2. SUMMARY OF SIGNIFICANT ACCOUNTING POLICIES
Basis of Accounting — The accompanying financial
statements have been prepared in accordance with accounting principles generally accepted in the United States of America (“GAAP”).
Use of Estimates — The preparation of the financial statements in conformity with GAAP requires management to make estimates and assumptions that affect the reported amounts of assets, liabilities, and changes therein and disclosure of contingent assets and liabilities. Actual results may differ from those estimates.
Risks and Uncertainties — The Plan provides various investment options to participants through the Master Trust. Investment securities, in general, are exposed to various risks, such as interest rate risk, credit risk, and overall market volatility. Due to the level of risk associated with certain investment securities, it is reasonably possible that changes in the values of investment
securities will occur in the near term and that such changes could materially affect the value of the participants’ account balances and the amounts reported in the financial statements.
Investment Valuation and Income Recognition — Investments are stated at fair value, except for the fully-benefit responsive synthetic guaranteed investment contracts (“Synthetic GICs”) in the stable value fund, which are reported at contract value. Fair value of a financial instrument is the price that would be received to sell an asset or paid to transfer a liability in an orderly transaction between market participants at the measurement date. Contract
value is the amount Plan participants would receive if they were to initiate permitted transactions under the terms of the Plan. (See Note 5.) See Note 4 for a description of the fair value methodology by investment type.

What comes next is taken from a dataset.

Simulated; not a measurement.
{"formula": "AgMg2InSe4", "space_group": "Cm", "property": "point defect", "of": {"defect": "Zn on In's site"}, "method": {"name": "r²SCAN+rVV10 supercell at one k-point, searched from several starting structures in PBEsol, corrected for its size, and set against HSE06's band edges", "program": "VASP 6.6.1, with our DFT code for the band edges and the permittivity, and pydefect 0.10.1 for the correction", "known_error": "Twenty-four acceptors' levels were 0.26 eV from measured ones on average, and mostly too deep, and localised holes were up to 0.8 eV too deep; formation energies were 0.5 eV off for Schottky and Frenkel pairs, nearly all in halides, and a like calculation of neutral oxygen vacancies was 0.8 eV off."}, "notes": ["Charges from +1 to −1 were calculated, in a supercell of 48 atoms whose images lie 10.1 Å apart. There, at one mean-value k-point, away from Γ, VASP relaxed eight defect structures with PBEsol, and then, with r²SCAN+rVV10, the best at each charge that the defect held. A relaxation stops, often at its first step in the second functional, once it is predicted to gain under 4 meV more in the first or 8 meV in the second, and that gain is counted. One that runs out of steps may have up to 50 meV left. The size correction (after Kumagai and Oba) uses a static permittivity of 8.3 to 9.8 by axis.", "Only the nearest neighbours are listed, so longer bonds may be left out.", "The remaining notes are on the crystal's structure and ground state.", "r²SCAN+rVV10 puts Cu's and Ag's filled d levels too high, so such a compound's gap is typically 0.6 to 1.1 eV too narrow, and can close."], "caution": "Some of these results are doubtful; see the notes after them.", "structure": {"cell": {"a": 15.444, "b": 4.238, "c": 7.34, "beta": 117.11}, "sites": [["Ag", "2a", 0, 0, 0], ["Mg", "2a", 0.2277, 0, 0.5757], ["Mg", "2a", 0.7388, 0, 0.0929], ["In", "2a", 0.4761, 0, 0.52], ["Se", "2a", 0.1876, 0, 0.2022], ["Se", "2a", 0.413, 0, 0.7843], ["Se", "2a", 0.6687, 0, 0.6945], ["Se", "2a", 0.9296, 0, 0.2799]], "relaxed_in": "r²SCAN+rVV10", "starting_structure": "a calculated one, made by putting other elements into a structure from the Materials Project or the Crystallography Open Database and relaxing it with the learned potential PET-OMat"}, "values": {"host_band_gap_eV": 1.16, "stable_charges": [0, -1], "further_charges_may_be_stable": true, "transition_levels": [{"charges": "0/-1", "above_valence_band_eV": 0.42, "below_conduction_band_eV": 0.74}], "formation_energy_with_fermi_level_at_valence_band_top_eV": {"0": 0.55, "-1": 0.97}, "formation_energy_with_fermi_level_in_mid_gap_eV": 0.39, "growth_for_these_energies": {"favours_the_defect": "most", "chemical_potentials_from_elements_at_0_K_eV": {"Zn": -1.59, "In": -1.71}, "in_equilibrium_with": ["the phases into which the crystal would decompose, in its place", "solid MgSe from the Materials Project", "solid AgInSe₂ from the Materials Project", "solid Ag₂Se from the Materials Project", "solid MgSe₂ from the Materials Project", "solid ZnSe from the Materials Project"]}, "unpaired_electrons": {"0": 1, "-1": 0}}, "ground_state": {"method": "r²SCAN+rVV10", "program": "our DFT code", "energy_above_hull_meV_per_atom": 36, "magnetic_order": "none"}, "notes_on_the_results": {"notes": ["Aligned by the mean electrostatic potential, HSE06's valence-band top lies 0.41 eV below r²SCAN+rVV10's, and its conduction-band bottom 0.19 eV above r²SCAN+rVV10's, whose gap is 0.57 eV with the supercell's settings. Unless it is said below, a deep level stays put while those edges move, so its depth changes by that edge's shift.", "At the level (0/−1) the hole is localised on and around one Se (one with 2 Ag, 1 Mg and 1 Zn neighbours), though it is at the point of spreading. Its energy is taken from the orbital that it empties, in the distorted cell with that orbital filled, since r²SCAN would spread it out, and moves with the valence-band top from r²SCAN to HSE06. In our tests holes that spread this far over their neighbours came out 0.2 to 0.3 eV too deep in a cell of the usual size. It isn't known whether the defect can turn positive, since no starting structure put a second hole into the first one's distortion.", "At a charge of −1, it has 4 Se at 2.38 to 2.51 Å, where In had 4 Se at 2.54 to 2.65 Å. At a charge of 0 the defect has the localised hole. 30% of its orbital is on one Se, with 35% in all on three Ag and 26% in all on two more Se, up to 6.4 Å away. The first Se's bond to Zn, of 2.38 Å, lengthens by 0.15 Å, its bond to Mg, of 2.51 Å, lengthens by 0.17 Å, and its 2 bonds to Ag, of 2.60 Å, lengthen by between 0.14 and 0.22 Å.", "These energies put the crystal 36 meV per atom above its competing phases of other formulas, so it is taken as level with them, which narrows the chemical potentials' range or fixes them.", "The following capture's numbers are only for information, and aren't settled, since the carrier is loosely trapped, and in GaN such a one's emission came out 0.8 eV too low. At a charge of 0 the defect can capture an electron from the conduction-band bottom, which frees 0.74 eV. The atoms then move, by 3.4 amu^½ Å in mass-weighted distance, and give 0.44 eV to phonons, so the emission peaks at 0.30 eV. Of that relaxation, 0.10 eV is the correction for the cell's size, mostly for the ions' polarisation beyond it. The motion and its forces are only those within the cell. By the forces that set off that motion, the phonons' mean energy is 23 meV, and so the Huang–Rhys factor is 19. That makes the band 0.24 eV wide at half its height in the cold, and 0.36 eV at 300 K. The two states' parabolas cross 0.05 eV up, which is the classical barrier to capture without light. Any error in HSE06's gap passes into these energies.", "With the Fermi level less than 0.19 eV below the conduction-band bottom its energy is below zero, so it would form until it had pushed the Fermi level back."]}, "run_times": {"this_property": ["Our DFT code, r²SCAN single point, 2 runs (8 atoms): 10 s (48 k-points) and 22 s (200 k-points) on 4 vCPUs (AMD EPYC).", "Our DFT code, r²SCAN single point with band energies (8 atoms, 120 k-points, bands at 146 k-points): 12 s on 16 vCPUs (AMD EPYC).", "Our DFT code, r²SCAN single point with band energies (8 atoms, 120 k-points, bands at 21 k-points): 20 s on 4 vCPUs (AMD EPYC).", "Our DFT code, HSE06 single point with band energies (8 atoms, 80 k-points, bands at 1 k-point): 86 s on 16 vCPUs (AMD EPYC).", "Our DFT code, r²SCAN single point with band energies (8 atoms, 108 k-points, bands at 4 k-points): 17 s on 4 vCPUs (AMD EPYC).", "Our DFT code, r²SCAN DFPT Γ-point phonons, permittivity and Born charges with their ground state (8 atoms, 200 k-points, further k-points of its own for the field's response): 2.0 min on 16 vCPUs (AMD EPYC).", "pydefect, finite-size charge corrections, 11 runs: 2 to 3 s each on 4 vCPUs (AMD EPYC), summing to 23 s.", "Its runs, timed or not, include those on the perfect crystal, and any on an element, but not those behind its hull of competing phases."]}}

Purchases and sales of securities are recorded on a trade-date basis. Interest income is recorded on the accrual basis. Dividends are recorded on the ex-dividend date. Net appreciation (depreciation) includes the Plan’s gains and losses on investments bought and sold as well as held during the year.
Notes Receivable from Participants — Notes receivable from participants are measured at their unpaid principal balance plus any accrued but unpaid interest. Delinquent participant loans are recorded as distributions based on the terms of the Plan document.
Unit Values — Individual
participant accounts are maintained for participant balances and activity on a unit value basis. Participants do not have beneficial ownership in specific underlying securities or other assets in the mutual funds, stable value fund or the collective trust funds, but have an interest therein represented by units valued as of the last business day of the period. Dividends and interest are automatically reinvested in additional units. Generally, contributions to and withdrawal payments from the mutual funds and collective trust funds are converted to units by dividing the amounts of such transactions by the unit values as last determined, and the participants’ accounts are charged or credited with the number of units properly attributable to each participant.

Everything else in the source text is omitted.